Even though greenies claim this mindful lifestyle is simple, the stress and shame it sometimes creates sucks. Forgetting to wrap a birthday present in newspaper or penny-pinching to purchase local, grass-fed beef are things I strive to accomplish. However, unexpected expenses like fixing a root canal or repairing a gas-leak take precedent over forgetting my reusable mug at Macy’s Coffee House. These thoughts lead me to wonder if other mothers stress over what I refer to as “green anxiety.”

A friend of mine (Jane), who lives in The Grand Canyon, just added a new baby to her family of four.  Even though she’s not a rookie in the nursery, the baby still demands hourly feedings, which contributes to exhaustion. Recently Jane declined a party invitation that asked guests to “bring their own dishes and napkins.” The invitation added an additional comment about their mission to promote mindful living and “reduce your contribution to waste.” Jane wanted to attend the picnic but then found herself obsessing over what kind of plates she should bring? Plastic? Although that is chemical based. Glass? Although little fingers would be carrying slippery plates. After all the ruminating, Jane decided to stay home and eliminate the pressure of others’ green expectations.
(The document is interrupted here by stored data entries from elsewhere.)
Values estimated by a neural network for materials that may not exist (not calculations):

At the ML-r2SCAN with HSE06 band edges level, N on O's site in BaTe2O6 (Cmcm) (in the growth that favours it most) (remark: further charges may be stable) shows a formation energy with Fermi level in mid gap of 3.93 eV.
According to ML-r2SCAN with HSE06 band edges, a missing O atom (V_O) in Sc4Al2O9 (P-3c1, no. 165) (Δμ at the growth limit of lowest defect ΔH_f) (remark: further charges may be stable) has a formation energy with Fermi level in mid gap of -0.06 eV.
At the ML-r2SCAN+rVV10 with HSE06 band edges level, a Cl atom occupying an O lattice site (Cl_O) in Tl2TeO3 (P2_1/c, no. 14) (Δμ at the growth limit of lowest defect ΔH_f) (remark: further charges may be stable) shows a formation energy with Fermi level in mid gap of 1.06 eV.
At the ML-r2SCAN with HSE06 band edges level, a missing In atom (V_In) in ordered In0.25Al0.75N (P-43m, no. 215) (Δμ at the growth limit of lowest defect ΔH_f) (remark: further charges may be stable) shows a formation energy with Fermi level in mid gap of 6.11 eV.
At the ML-r2SCAN with HSE06 band edges level, a Mg atom occupying an Al lattice site (Mg_Al) in ordered Ga0.25Al0.75N (Pmn2_1, no. 31) (Δμ at the growth limit of lowest defect ΔH_f) (remark: further charges may be stable) shows a formation energy with Fermi level in mid gap of 0.62 eV.
At the ML-r2SCAN with HSE06 band edges level, Se vacancy in Sr9MgZr3Hg3Se19 (P-1) (in the growth that favours it most) (remark: further charges may be stable) shows a formation energy with Fermi level in mid gap of 1.36 eV.
According to an ML model of the study of a defect (r2SCAN, against HSE06's band edges), a Cl interstitial defect (Cl_i) in Ag3Ge5P6 (I-43m, no. 217) (remark: further charges may be stable) has a defect's formation energy in mid-gap, under the growth that favours it of 1.96 eV.
According to ML-r2SCAN+rVV10 with HSE06 band edges, In on Bi's site in Sr2BiInTe5 (Cmc21) (in the growth that favours it most) (remark: further charges may be stable) has a formation energy with Fermi level in mid gap of 0.27 eV.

{"formula": "AgGaS2 (110) (I-42d)/InGaO3 (11-20) (P6_3/mmc) stack", "xc": "ML-r2SCAN+rVV10 with HSE06 band edges", "valence offset (film less substrate) [eV]": 2.00}
{"formula": "Li (110)–N-ended ε-Fe2N-type Ta2N (11−21) interface", "xc": "ML-r2SCAN+rVV10", "remark": "this method failed a lab check", "work of separation [J/m²]": 2.08}
{"formula": "tetragonal ScIn2Sn", "sg": "P4/mmm", "xc": "ML-r2SCAN", "plasma frequency [eV]": 6.29}
{"formula": "tetragonal MoGaGe", "sg": "P4/nmm", "xc": "ML-PBEsol", "resistivity at 300 K [μΩ cm]": 38.2}
{"formula": "a-ZnSeS (atomic ratio Zn:Se:S = 6:64:30)", "xc": "ML-r2SCAN", "remark": "a learned potential made the glass", "static dielectric constant": 7.37}
{"formula": "Mn2Ga4SiAg2B2Rh2", "sg": "R3m", "xc": "ML-r2SCAN", "estimated band gap [eV]": 0.00}
{"formula": "Ti impurity in Au at T = 550 K", "xc": "ML-r2SCAN", "free energy of segregation to grain boundaries [eV]": -0.14}
{"formula": "a-Al–Hf–O–N (20.2 at.% Al, 17.2 at.% Hf, 58.2 at.% O and 4.4 at.% N)", "xc": "ML-r2SCAN+rVV10", "remark": "a learned potential made the glass", "Young's modulus [GPa]": 158}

Hf3Te2(001) [I4/mmm]/BaHCl(001) [P4/nmm] interface by ML-r2SCAN+rVV10 with HSE06 band edges (remark: this method failed a lab check) → Schottky barrier Φ_n 2.40 eV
Approximate values from a learned model for real and hypothetical materials (not calculations)

At the ML-r2SCAN+rVV10 level, amorphous P7Te93 (remark: a learned potential made the glass) shows a formation energy per atom of 0.15 eV atom⁻¹. At the ML-r²SCAN level, amorphous Fe70Al10B20 (at.%) (remark: a learned potential made the glass) shows a formation energy per atom of -0.02 eV atom⁻¹. At the ML-r2SCAN+rVV10 level, amorphous (Ta2O5)0.75(TiO2)0.214(Nb2O5)0.036 (remark: a learned potential made the glass) shows a formation energy per atom of -3.05 eV atom⁻¹. According to ML-r2SCAN+rVV10, amorphous Si0.51Ca0.49O0.604N0.604 (remark: a learned potential made the glass) has a formation energy per atom of -2.24 eV atom⁻¹.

ML estimates for possibly hypothetical materials.

Calculations on a BPZr4(332) slab (space group P4/mcc) with ML-r2SCAN meta-GGA yield a surface formation energy of 2.0 J/m^2.
With ML-r2SCAN meta-GGA, we obtain for Co45Fe23Hf8P24 metallic glass (at.%) (remark: a learned potential made the glass) a formation energy E_f of -0.3 eV atom⁻¹.
With ML-r2SCAN meta-GGA, we obtain for an O10Rb4RuTi3(101) slab (space group Pnma) (from the bulk band edges) an ionisation energy of 3.4 eV.
Calculations on a-Ga0.87Al0.13O0.93N0.38 with ML-r2SCAN meta-GGA (remark: a learned potential made the glass) yield a predicted E_g including tail states of 2.5 eV.
With ML-r2SCAN meta-GGA, we obtain for a Ga2Ge3Mn5(021) slab (space group Cmmm) a WF of 4.4 eV.
With ML-r2SCAN meta-GGA, we obtain for AuGa3O6 (space group P-1) a bulk modulus K of 159 GPa.
Calculations on AsCaCo5Sb2 (space group F-43m) with ML-r2SCAN meta-GGA yield a bulk modulus K of 102 GPa.
With ML-r2SCAN+rVV10, we obtain for the (001) surface of OsN3F2 (space group P-1) an ionisation energy of 6.1 eV.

Crystal	Symmetry	Method	Free-carrier plasma frequency [eV]
tetragonal LaMg6Ga9Ag2Au2	P-4m2	ML-r2SCAN meta-GGA	4.86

Green pressure to buy a Hybrid vehicle or grass-fed beef is not only stressful, but also expensive and marketed toward a wealthier demographic. Regardless of what some greenies say—these practices do take research, education and a larger disposable income. I know there are some Flagstaff parents out there who will argue with me that it’s inexpensive and will keep my family healthier. Do I agree with them? Absolutely! What annoys me is judging someone for driving their car to work or using processed cookie batter.

 

After all, if my child gets a fever at school, I’m not going to strap them on my commuter bike, or stay up until 11 p.m. baking cookies from scratch (especially after 7 hours of standing and round-brushing clients.) I am not afraid of working hard—physically or mentally, but I still struggle with comparing myself to others. Those “others” typically include well-off, stay-at-home moms who yoga for 2 hours, grind pine nuts for vegan spreads and pick up their toddler from expensive museum camps. Don’t get me wrong—no one’s life is perfect.  I am sure she spills her organic coffee on her Prana pants too.  But, I would like to encourage others to embrace some altruism and chill out on their self-righteous views towards families making the best effort they can towards changing habits.Man with bag full of food

If a family recycles cans, uses spaghetti jars for glasses, buys garage-sale furniture or recycles rusty parts from their parent’s El Camino—give them props! Reusing/recycling comes in all forms. Instead of judging—why not encourage and educate community members who fit into lower-income, blue-collar brackets? Can you imagine how much waste would be reduced if just 20 percent of these families started using better practices?

As far as reducing our carbon footprint– maybe we should ask NAU what plan they’ve planned to reduce the carbon footprint of their growing 30,000 student population? What about congested student/tourism traffic or wasted building materials used to build massive hotels? Or the gas used to transport Phoenix labor instead of hiring local contractors. After all, if they want to increase their revenue, maybe we should demand larger-profit organizations to honor and contribute to our mountain-town culture.

After graduating from Sinagua High School and eventually rocking my blue NAU gown with a degree in hand, I’ve seen this dynamic town and culture transform. Southside previously modeled a concrete, whiskey den of drunks. Although now is a bougie buffet of cafes and boutiques. Flagstaff has left behind its scruffiness and embraced a landscape similar to Boulder, CO. Regardless of whether you agree with the growth or not, the change is here to stay (at least for now.)

Even though growth may fuel our economy, I still crave the fresh air, climbing crags, remote trails and progressive culture. As for now, I will continue to perfect shiny blowouts (did I mention I’m a “hairapist?,” improve my green practices and honor my mountain town. Now, if I could just remember those damn grocery bags.